The KDU-CSL broader leadership and national conference decided on Tuesday to back out of an election coalition with STAN and offered STAN places on the party’s lists of candidates for the October general election. STAN is to make a decision next week.
Jelinek writes that Belobradek was defeated mainly by his rival Jiri Cunek, Zlin Region governor and senator, who was opposed to the coalition from the very beginning.
The two other government parties, the Social Democrats (CSSD) and ANO, have lost an audacious rival, while the opposition conservative TOP 09 and to some degree the rightist opposition Civic Democrats (ODS), too, do not have to be afraid so much of their voters switching over to the planned coalition any more, Jelinek writes.
By its decision, the KDU-CSL reacted to the public opinion polls, according to which KDU-CSL/STAN would not gain the 10 percent required of a two-party coalition, while a single party needs only 5 percent to enter the Chamber of Deputies.
Jelinek writes that the decision to keep the KDU-CSL/STAN tandem, but to present joint lists of candidates only may seem to be a fraud even though the biggest shame is the election law that discriminates against election coalitions. They must win more votes than a single party.
Jelinek writes that the KDU-CSL and STAN’S coming closer together was predetermined by their position in the political spectrum. Both are centrist entities with a big coalition potential and a tendency to behave in a constructive rather than confrontational way.
Yet, there is one big gap between them.

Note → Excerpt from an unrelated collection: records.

Calculated properties

GdTc₄Al₈ (space group I4/mmm, no. 139) by PBE+U → average volume per atom 16 A^3/atom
low cristobalite (O2Si), (001) face, 8.6 Å slab; PBE+D3; ionization potential 7.84 eV [measured: O2Si (amorphous): ionisation energy = 9.4 eV]
2H-SSeW in P63mc, 2D sheet, 2L; HSE06 hybrid DFT (remark: doubtful); ionization potential 4.77 eV
CdMgTe2 in P3m1, (11-20) surface, 9.3 Å film; GGA-PBE; ionization potential 5.64 eV
Bi6SSe2Te6, 2D sheet; GGA-PBE; ionization potential 5.37 eV
Zn3SeTe2 in P3m1, (11-20) surface, 4.3 Å film; GGA-PBE; ionization potential 5.54 eV
GeSeSnTe(11-20) slab in R3m, 8.5 Å slab; HSE06 hybrid DFT; ionization potential 5.04 eV
InGaAlAs3 in P3m1, (11-20) surface, 8.2 Å film; r2SCAN meta-GGA; ionization potential 5.35 eV
Ge2SeTe(010) slab in Cm, 12.1 Å slab; DFT-LDA; ionization potential 5.11 eV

Compound, Symmetry, Case, Method, ρ [g/cm³], Mean nearest-neighbor separation [angstrom], Shortest Mn nearest-neighbour distance [angstrom], Longest Mn–X distance (X = first-shell neighbor) [angstrom], ε_zz (z normal to the (001) plane) [%]
MoMnFeZn, "F-43m, no. 216", -4.5% biaxial strain in the (001) plane, GGA-PBEsol, 9.177, 2.533, 2.533, 2.533, 11.30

[r2SCAN+rVV10] GeBi2S2Te2 in R3m, no. 160: unit cell dimension a = 4.122 Å, lattice parameter c = 40.31 Å
[r2SCAN] Y4MnRe5Ni2Si8 in I-42m, no. 121: atomic volume = 16.4 Å^3/atom
[HSE03] NiF3, film, in (11-20) orientation,, about 10 Å thick, with Br for the outermost F: largest local magnetic moment (spin contribution) = 1.713 Bohr magnetons
[HISS] TiS3 in Cmcm, no. 63, isolated sheet, 1 layer: calculated bandgap energy = 1.47 eV [experiment: bulk TiS3 (P21/m): band gap = 1.0 eV]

Calculated properties

crystal & space group & system & theory & result \\
\hline
rhombohedral TiNb2O5 & #148 & - & r²SCAN+U & calculated energy band gap 0.16 eV \\
monoclinic Sn2VO6 & #4 & - & r²SCAN+U+rVV10 & heat of formation -2.13 eV per atom \\
orthorhombic Li2CdSnTe4(120) surface & #31 & - & r²SCAN+rVV10 & surface energy σ 0.30 J/m2 \\
ScTaFe4Al2 & P4/mmm & double counting: fixed, bands: r2scan, kelvin: 600 & r²SCAN+DMFT at 600 K with a fixed double counting & magnetic-ion character at the poorer band edge in DMFT, set to 0 if gapless or if a wide band determines the gap 0.00 % \\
compound  case  method  remark  E_seg at the most stable segregation site, relative to a substitutional site in bulk TiSi₂ (negative if bound) [eV]
P substituting for Si at the (131) twin boundary in C54 TiSi2  one solute atom per 0.73 nm², with a the shortest axis and c the longest  r²SCAN  not checked against measurements  -0.10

PBE0-D3(BJ)/SMD//B3LYP-D4 gives the oxidation of the Ge–Ge bond in the germanium cluster model GeH(GeH3)F–GeH3 by peracetic acid in aqueous solution (3 further explicit waters, etchant at 1 mol/L, multistep oxidation) (remark: this method missed its lab check; the change with temperature is unreliable; ωB97M-V's barriers for Ge and SiGe are far above those from measured etch rates) a base-10 logarithm of the per-bond Eyring rate in s⁻¹ at 80 °C and an etchant concentration of 1 mol L⁻¹ of -4.4.
r²SCAN-D4//ωB97X-D3(BJ) predicts that gaseous W(OMe) (name: methoxotungsten) (remark: a ground state's spin is unsure) has an Eel(S = 5/2) − Eel(S = 3/2) of -0.33 eV.
r2SCAN predicts that wolfram [Im-3m] (under a constant hydrostatic pressure of 4 GPa, in tension along [111], other stresses relaxed, stress and strain counted from the hydrostatic state) has a relative change in volume ΔV/V0 under 1% tensile strain of 0.4 %, a relative change in volume ΔV/V0 under 2.5% tensile strain of 1.0 %, a relative change in volume ΔV/V0 under 5% tensile strain of 2.0 %, a relative change in volume ΔV/V0 under 7.5% tensile strain of 3.0 %, a relative change in volume ΔV/V0 under 10% tensile strain of 3.9 % and a relative change in volume ΔV/V0 under 12.5% tensile strain of 5.0 %.
PBE0-D3(BJ)/SMD//B3LYP-D4 gives the aqueous oxidation of the Si-Si bond of Si(OH)3-SiH3 (a cluster model of silicon) by peracetic acid with HF (3 further explicit waters, etchant at 1 mol/L, its parts already together, multistep oxidation) (remark: this method missed its lab check) a Gibbs energy change ΔG for forming the prereaction complex from the separated reactants at 25 °C of 8.2 kJ/mol, a free energy of activation from the separated reactants to the first transition state at 25 °C (Si–O bond formation with 2 hydrogen transfers) of 64.9 kJ/mol, a ΔG(INT) vs. separated reactants (adduct, 25 °C) of 62.3 kJ/mol, a Gibbs free energy of TS2 (Si–O formation, Si–Si and O–O cleavage, H transfer) relative to the separated reactants at 25 °C of 68.3 kJ/mol and a product-complex free energy at 25 °C, referenced to the free reactants of -520.5 kJ/mol.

The KDU-CSL is a historical party guarding the legacy of the ancestors and defending the conquered political space, Jelinek writes.
STAN, for its part, is a dynamic movement that wants to grow and strengthen, he writes.
The KDU-CSL fared best in the post-communist period under Josef Lux (1956-99) who firmed the party’s position in the 1990s and then focused on winning new members, voters and partners. He acted after the model of the German Christian Democrats, Jelinek writes.
He writes that Lux brought intellectuals and activists to the party and at the end of his life, he formed the Quad-Coalition with the Freedom Union (US), the Civic Democratic Alliance (ODA) and the Democratic Union (DEU).
The coalition won more than 20 percent in some regions in 2000. In the 2002 general election, the KDU-CSL ran in coalition with the US-DEU. It won more than 14 percent and a position in the government with the CSSD, Jelinek writes.
In the rightist governments, the KDU-CSL did not fare well. In addition, Cunek and Cyril Svoboda, who headed the party at that time, bet on a return to conservative policy, which Lux partially replaced with liberal thinking, Jelinek writes.
In 2010, the KDU-CSL did not get to the Chamber of Deputies and returned to it in the early election in 2013 thanks to the enthusiasm of Belobradek and his deputy Marian Jurecka, Jelinek writes.
STAN was founded in 2009 and it has built for itself a good background in local politics. That is why TOP 09 took its members on its lists of candidates in 2010 and they together won 17 percent of the vote. In 2013, however, the gain dropped by 5 percent, Jelinek writes.
He writes that STAN felt marginalised by TOP 09 and pride took the upper hand in the movement. It agreed with TOP 09 to terminate their alliance at the end of last year.
It was hoped that the transparent KDU-CSL/STAN coalition will profit from STAN’S popularity in the Bohemian regions and the KDU-CSL’s in Moravia. Together, they might have won over voters in large towns even though their base is in the country, Jelinek writes.
A number of STAN members refuse to be again nothing but an appendage even though the movement has a dignified position on the lists of candidates with the KDU-CSL which have already been formed and which promises them seats in the Chamber of Deputies, Jelinek writes.
He writes that STAN’s decision-making next week will be difficult. Czech politics needs a counter-weight to the ANO marketing project of businessman billionaire Andrej Babis and the CSSD alone will not manage this role.
But the role the cautious KDU-CSL has chosen does not lead to this goal. Voters favour the self-confident, Jelinek writes.